Friday, April 25, 2008

THE SOUND OF THE EUCHARIST By Lauren Kemp '08

The churches I grew up in always had music playing while the congregation came forward to receive communion. Even in the Episcopal parish I attend now, there is typically a hymn or worship song that accompanies the pilgrims to the altar. But on this particular Sunday there is no music to bring the congregants forward. It is eerily quiet, with nothing but the sound of humans echoing around the sanctuary. Muffled voices of priests’ blessings over the bread and the wine are heard as the Eucharist is given, followed by more scuffling feet as the baptized make their way back to their seats.

This silence bothers me. Where is the organ to drown out the sounds of people walking across the room? Where is the hymn to hide the coughs and sneezes brought on by this cold January day? I don’t like the sounds of people, it ruins the aura of a high holy place.

I sit in my pew waiting for the signal that our row can approach the altar. I keep listening to the sounds of movement, sounds typically masked by a guitar or choral singer. I watch a young father bring his three children to the front, hushing his baby who makes small whimpers while they wait for the priest. I watch a couple holding hands and whispering in one another’s ear. I see my friend, who is struggling to decide if he is truly a Christian, walk down the aisle, his feet trudging with a heavier sound than those around him. I listen to the priests giving “this bread and this wine” to the open hands, knowing by heart what they are saying.

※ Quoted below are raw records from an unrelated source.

Compound & System & Functional & Remark & Result \\
\hline
the reaction Al(N(CH3)2)2(CH3)* → Al(N(CH3)2)(CH3)* + N(CH3)2* on Al-terminated γ-TiAl(110) & - & harmonic transition-state theory on optB88-vdW//rev-vdW-DF2 & the same calculation in rev-vdW-DF2 missed its lab check on barriers & log10(k_f/s⁻¹) at 200 °C 5.3; log10(k_f/s⁻¹) at 300 °C 6.7; log10(k_f/s⁻¹) at 400 °C 7.7; log10(k_rev/s⁻¹) at 300 °C, per site at unit coverages 6.4; log10 of the reactive sticking coefficient at 300 °C 0.0 \\
elementary step Ru(CH2C(CH)CH2)(ads) → Ru(ads) + CH2C(CH)CH2(ads) on the Ru(10-15) surface & - & harmonic transition-state theory on RPBE//rev-vdW-DF2 & the barrier may be too low, as DFT didn't follow the whole path & log10(k_f/s⁻¹) at 200 °C 7.1; log10(k_f/s⁻¹) at 300 °C 8.2; log10(k_f/s⁻¹) at 400 °C 8.9; log10(k_rev/s⁻¹) at 300 °C, per site at unit coverages 6.2 \\
reaction Rh(EtCp)(cod)* → Rh(cyclo[CH2CH2CHCHCH2CHCHCH])(EtCp)* + H* on Rh(111) & cod: 1,5-cyclooctadiene & harmonic transition-state theory on rev-vdW-DF2 & this method missed its lab check on barriers & log10(k_f/s⁻¹) at 200 °C 7.1; log10(k_f/s⁻¹) at 300 °C 8.1; log10(k_f/s⁻¹) at 400 °C 8.8; log10(k_rev/s⁻¹) at 300 °C, per site at unit coverages -7.9; log10 of the reactive sticking coefficient at 300 °C 0.0 \\
Ta(NH2)Cl2* + H* → Ta(NH2)Cl* + HCl* on the N-terminated ε-TaN(10-11) surface & - & harmonic transition-state theory on rev-vdW-DF2 & this method missed its lab check on barriers; a much lower path may exist; the saddle is mainly another motion than the bond's breaking; a reactant or product has no intact minimum & log10(k_f/s⁻¹) at 200 °C, per site at unit coverages -19.2; log10(k_f/s⁻¹) at 300 °C, per site at unit coverages -13.3; log10(k_f/s⁻¹) at 400 °C, per site at unit coverages -9.1 \\
the reaction SiCH3* → CH3* + Si* on Si-terminated NbSi2(10-12) & - & harmonic transition-state theory on optB88-vdW//rev-vdW-DF2 & the same calculation in rev-vdW-DF2 missed its lab check on barriers; the surface itself rearranges & log10(k_f/s⁻¹) at 200 °C -5.1; log10(k_f/s⁻¹) at 300 °C -2.0; log10(k_f/s⁻¹) at 400 °C 0.2; log10(k_rev/s⁻¹) at 300 °C, per site at unit coverages 0.3 \\
SiF2N(CH3)2_ads → N(CH3)2_ads + SiF2_ads step on the Ru/Si-terminated surface of CsCl-type RuSi(110) & - & harmonic transition-state theory on rev-vdW-DF2 & this method missed its lab check on barriers & log10(k_f/s⁻¹) at 200 °C 2.6; log10(k_f/s⁻¹) at 300 °C 4.6; log10(k_f/s⁻¹) at 400 °C 6.0; log10(k_rev/s⁻¹) at 300 °C, per site at unit coverages 11.0 \\
the reaction O3* → O2* + O* on Ir(111) precovered with 1.2 (MeCp) per nm² & 1.61 nm² cell & harmonic transition-state theory on RPBE//rev-vdW-DF2 & an adsorbed state may be short-lived; it may split as it lands; no saddle, as the path falls straight to the products & log10(k_f/s⁻¹) at 200 °C 11.5; log10(k_f/s⁻¹) at 300 °C 11.6; log10(k_f/s⁻¹) at 400 °C 11.6 \\
the reaction Mo((CH3)3CN)2(N(CH3)2)2* + H* → Mo((CH3)3CN)2(N(CH3)2)* + HN(CH3)2* on Mo/N-terminated β-Mo2N(001) & - & harmonic transition-state theory on RPBE//rev-vdW-DF2 & the program warned about an electronic state; the saddle is only one stage's, and another may be higher; DFT didn't follow the whole path & log10(k_f/s⁻¹) at 200 °C, per site at unit coverages -4.6; log10(k_f/s⁻¹) at 300 °C, per site at unit coverages -1.4; log10(k_f/s⁻¹) at 400 °C, per site at unit coverages 0.7; log10(k_rev/s⁻¹) at 300 °C, per site at unit coverages -8.3 \\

Shoes scrape along the floor. Babies coo. A woman sneezes. A college student speaks “amen.” An elderly gentleman plops his pew kneeler on the floor in front of him. His knees crack when he bends in prayer. A married woman’s ring scrapes the wood of the pew in front of me as she walks by. And I am now signaled to approach the altar.

The rubber of my boots squeaks along the floor that is now wet from the snow we have all tracked in. I am surrounded by the sounds of people moving toward and away from the place of Holy Communion. As I listen to the sounds of real people, this altar I am approaching becomes the threshold of humanity and deity – as if this were the Bethlehem where God meets flesh. I bring my sounds with me, and add to the echo of others while the bread breaks in my mouth and my teeth clink against the cup.

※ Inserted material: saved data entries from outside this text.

ordered IrBiTe₀.₇₅S₀.₂₅ (space group R3) | MS2 (remark: doubtful: it includes the strain energy of another functional's geometry) | enthalpy of mixing ΔH_mix from the P213 end members IrBiTe and IrBiS 39.35 meV per atom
First-principles data

orthorhombic HgGaAlO₄ (mercury gallium aluminum oxide) (Imma, orthorhombic) was studied in r²SCAN, where its volume per atom equals 11.2 Å³/atom.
Computed values

crystal & symmetry & case & method & remark & result \\
\hline
CdZn4Te5 & P3m1 & +1% biaxial strain in the (0001) plane & DFT-PBEsol & without LO-TO splitting & ω_max(Γ) 197 cm⁻¹ \\
B33 HfPt & Cmcm & - & DFT (LDA) & - & N(E) within ~0.2 eV of EF 0.435 states/eV per atom; average Fermi velocity 4.578 10⁵ m/s \\
AuAg2Pt3Ca3Sr3 & C2 & - & r2SCAN+SOC & - & N(E) within ~0.4 eV of EF 0.398 states/eV per atom \\
Rb2K2CdSb2 & R-3m & - & PET-OMat-S (machine-learned potential) & - & incompressibility 11 GPa \\
SrPdGe3 & I4mm & at 5 GPa & DFT (r2SCAN) & without LO-TO splitting & ω_max(Γ) 239 cm⁻¹ \\
Pd5SnSe2 & I4/mmm & - & rev-vdW-DF2 & doubtful: it includes the strain energy of another functional's geometry & formation energy per atom -0.29 eV per atom \\
Ga2STe2 & Imm2 & - & WC & - & formation energy per atom -0.39 eV per atom \\
Zn6CdTe7 & R3m & - & PET-OMAD-S (machine-learned potential) & - & incompressibility 47 GPa \\
ZnBeS2 & Pmc2_1 & - & DFT-PBEsol & doubtful & effective mass of electrons 0.38 m₀ \\
AlIn3O4 & Amm2 & - & PBEsol+D3(BJ)-ATM & - & formation energy per atom -1.63 eV per atom \\
Cu3Pt2 & R-3m & +2.4% biaxial strain in the (0001) plane, other dimensions held & SevenNet-l3i5 (machine-learned potential) & without LO-TO splitting & ω_max(Γ) 231 cm⁻¹ \\
Zn2Ba2O2SeTe & P3m1 & - & DFT (r2SCAN) & - & lowest ω_opt(Γ) (< 0 if imaginary) 42.44 cm⁻¹; orientation-averaged phonon thermal conductivity at 300 K 2.957 W m-1 K-1; κ_lat ⊥ c at 300 K 3.521 W m-1 K-1; lattice thermal conductivity parallel to c (300 K) 1.828 W m-1 K-1; average κL at 300 K (isotopically pure) 2.987 W m-1 K-1 \\
KTaSe2 & P-6m2 & - & PET-OMat-S+D3(BJ) (machine-learned potential) & - & mean atomic volume 22.0 A^3/atom \\
Ca2Co3Cu & R-3m & - & DFT-PBEsol & - & formation energy per atom 0.08 eV per atom \\
Y4CS2 & Cmmm & - & SevenNet-l3i5 (machine-learned potential) & - & mean atomic volume 23.5 A^3/atom \\
IrAgCu2 & P4/mmm & at 5 GPa & PET-OMat-S (machine-learned potential) & - & mean atomic volume 13.6 A^3/atom \\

After receiving the body and blood of Christ, I go back to my pew and hear the rest of the congregation walk towards their Eucharist, pulling all the weight of their personhood behind them. Here come your people, Lord, I think to myself. Here come your people. Hear us scraping along, this ragamuffin group of people, with nothing more than physical bodies to bring before you. There is no harmonious symphony to be heard out of our movements, but yet we come, and yet you bid us to come.

I have become partial to this silence. I have found comfort in the sounds of humans approaching the altar of God. We walk together, vulnerable in our personal noise, hopeful as we come to Christ. It is the sound of transformation. It is the sound of the Eucharist.